Haute Tomato
I can forgive the French for almost anything. Except dessert
- By Edith Pearlman
- Smithsonian magazine, July 2003, Subscribe
I so admire the French—their ability to carry a dinner table argument all the way into next week; their taste for crimes of passion; even their penchant for unpredictable diplomacy. I especially admire their authority in matters of cuisine. So when, at a restaurant in Paris not long ago, I saw that Tomate was on the Dessert List, I reverently ordered one. It would be a deconstructed tomato, I guessed, put together again with a paste of thickened absinthe; or, lightly flayed, it would float in a Proustian tisane.
My husband favored me with a sigh suggesting that the family had long noted my derangement. He ordered Chocolat Mystérieux.
The desserts came.
His was a chocolate cake dense as fudge, topped with chocolate cream light as ljulhter, surmounted by curls of chocolate. More chocolate, liquid this time, swirled around this masterpiece like fanciful script. This is no fruitcake, the penmanship seemed to say.
Mine was a hot red sphere, alone and aloof.
It was not covered with raspberry sauce like Pêche Melba, not slathered with crème fraîche like a baked apple. It was not a fruitcake; it was not even a fruit. It was a vegetable, and I was a fool.
I glared at my vegetable, wondering whether, if I plunged a knife into the headwaiter, a French jury would let me off.
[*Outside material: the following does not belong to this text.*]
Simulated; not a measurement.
{"formula": "Pb2In(PO4)(P2O7)", "space_group": "P2_1/c", "property": "electric field gradients and quadrupole couplings", "method": {"name": "r²SCAN", "program": "dft", "known_error": "In our tests on 74 crystals, 83 quadrupole couplings of various elements lay typically 10% from the measured ones, and within 25% four times in five, though small ones can be far off."}, "notes": ["The gradients are for atoms at rest. Vzz is the tensor's principal value of largest size. A coupling is the size of eQVzz/h, for the isotope's tabulated quadrupole moment Q (Stone, IAEA, INDC(NDS)-0833, 2021). A site's number counts its element's sites in the structure's order.", "Spin–orbit coupling is left out, which can move the gradients at and beside Pb and In. In our tests it moved some heavy elements' by next to nothing, and Bi's in Bi₂Se₃ by over half.", "We haven't compared a gradient at Pb1 and Pb2 with measurement, so the known error doesn't cover it.", "The remaining notes are on the crystal's structure and ground state.", "The gap in r²SCAN is typically 20 to 30% too narrow, by our tests.", "With spin–orbit coupling a gap in r²SCAN is usually too narrow, so it needn't be nearer the real one than the gap without."], "caution": "Some of these results are doubtful; see the notes after them.", "values": {"sites": {"Pb1": {"Vzz_1e21_V_per_m2": 18.7, "asymmetry": 0.97}, "Pb2": {"Vzz_1e21_V_per_m2": 18.9, "asymmetry": 0.74}, "In": {"Vzz_1e21_V_per_m2": 8.32, "asymmetry": 0.16, "Vzz_axis": "towards a neighbouring O", "isotope": "115In", "quadrupole_coupling_size_MHz": 155, "highest_NQR_line_MHz": 25.8}, "P1": {"Vzz_1e21_V_per_m2": 5.44, "asymmetry": 0.22}, "P2": {"Vzz_1e21_V_per_m2": 6.34, "asymmetry": 0.38}, "P3": {"Vzz_1e21_V_per_m2": 1.89, "asymmetry": 0.56}, "O1": {"Vzz_1e21_V_per_m2": 8.87, "asymmetry": 0.63, "isotope": "17O", "quadrupole_coupling_size_MHz": 5.49, "highest_NQR_line_MHz": 1.54}, "O2": {"Vzz_1e21_V_per_m2": 8.89, "asymmetry": 0.27, "isotope": "17O", "quadrupole_coupling_size_MHz": 5.5, "highest_NQR_line_MHz": 1.63}, "O3": {"Vzz_1e21_V_per_m2": 8.29, "asymmetry": 0.46, "isotope": "17O", "quadrupole_coupling_size_MHz": 5.13, "highest_NQR_line_MHz": 1.48}, "O4": {"Vzz_1e21_V_per_m2": 8.01, "asymmetry": 0.3, "isotope": "17O", "quadrupole_coupling_size_MHz": 4.96, "highest_NQR_line_MHz": 1.46}, "O5": {"Vzz_1e21_V_per_m2": 13.1, "asymmetry": 0.47, "isotope": "17O", "quadrupole_coupling_size_MHz": 8.1, "highest_NQR_line_MHz": 2.34}, "O6": {"Vzz_1e21_V_per_m2": 7.24, "asymmetry": 0.41, "isotope": "17O", "quadrupole_coupling_size_MHz": 4.48, "highest_NQR_line_MHz": 1.31}, "O7": {"Vzz_1e21_V_per_m2": 9.08, "asymmetry": 0.48, "isotope": "17O", "quadrupole_coupling_size_MHz": 5.62, "highest_NQR_line_MHz": 1.62}, "O8": {"Vzz_1e21_V_per_m2": 9.96, "asymmetry": 0.5, "isotope": "17O", "quadrupole_coupling_size_MHz": 6.16, "highest_NQR_line_MHz": 1.77}, "O9": {"Vzz_1e21_V_per_m2": 8.89, "asymmetry": 0.17, "isotope": "17O", "quadrupole_coupling_size_MHz": 5.5, "highest_NQR_line_MHz": 1.64}, "O10": {"Vzz_1e21_V_per_m2": 9.18, "asymmetry": 0.56, "isotope": "17O", "quadrupole_coupling_size_MHz": 5.68, "highest_NQR_line_MHz": 1.62}, "O11": {"Vzz_1e21_V_per_m2": 9.58, "asymmetry": 0.68, "isotope": "17O", "quadrupole_coupling_size_MHz": 5.93, "highest_NQR_line_MHz": 1.65}}}, "structure": {"cell": {"a": 6.635, "b": 7.07, "c": 20.062, "beta": 99.7}, "sites": [["Pb", "4e", 0.1665, 0.0272, 0.268], ["Pb", "4e", 0.1719, 0.1226, 0.5755], ["In", "4e", 0.4479, 0.6299, 0.6213], ["P", "4e", 0.0675, 0.1399, 0.9096], ["P", "4e", 0.3154, 0.6957, 0.4543], ["P", "4e", 0.3191, 0.5317, 0.2262], ["O", "4e", 0.0196, 0.1897, 0.4494], ["O", "4e", 0.1282, 0.5411, 0.6261], ["O", "4e", 0.1742, 0.6689, 0.9114], ["O", "4e", 0.1827, 0.6801, 0.251], ["O", "4e", 0.1846, 0.5063, 0.4649], ["O", "4e", 0.1883, 0.1439, 0.7028], ["O", "4e", 0.2166, 0.1792, 0.8608], ["O", "4e", 0.3934, 0.7337, 0.0257], ["O", "4e", 0.4093, 0.5993, 0.163], ["O", "4e", 0.4931, 0.5164, 0.7203], ["O", "4e", 0.4942, 0.6354, 0.42]], "relaxed_in": "r²SCAN", "starting_structure": "a calculated one from the Materials Project"}, "ground_state": {"method": "r²SCAN", "program": "dft", "energy_above_hull_meV_per_atom": 0, "magnetic_order": "none"}, "notes_on_the_results": {"notes": ["By Löwdin's projections, In's p orbital along the axis of Vzz holds 0.36 electrons, and the two across it 0.38 each on average. These counts move charge from anions to cations, so they compare only between sites with like neighbours, and to about 0.03 electron. In our tests an imbalance of under 0.2 electron followed the gradient poorly.", "Where the asymmetry is near 1, Vzz's sign and axis say little.", "The remaining notes are on the crystal's structure and ground state.", "The ground state's band edges weren't searched for again with spin–orbit coupling, so its gap with that may be too wide."]}, "run_times": {"this_property": ["r²SCAN single point with electric field gradients (68 atoms, 48 k-points): 37 s on 16 vCPUs (AMD EPYC).", "r²SCAN single point (68 atoms, 48 k-points): 52 s on 16 vCPUs (AMD EPYC).", "Together these used 24 vCPU-minutes."]}}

Our own judiciary had once considered a case of fruits v. vegetables, I happened to know; in 1893 the U.S. Supreme Court (Nix v. Hedden) held that a plant or plant part eaten during a main course was a vegetable and one eaten afterward was a fruit. But the tomato I was confronting, whatever nine old white men wanted to call it, belonged in a salad, preferably on someone else’s plate.
Still—surely it was stuffed with something. Maybe that sommelier in tails would glide in our direction and pour cognac on it and set it on fire, and inside its ashes I’d find a small charred blackbird or a chèvre. I smiled winsomely at the sommelier. He examined his fingernails.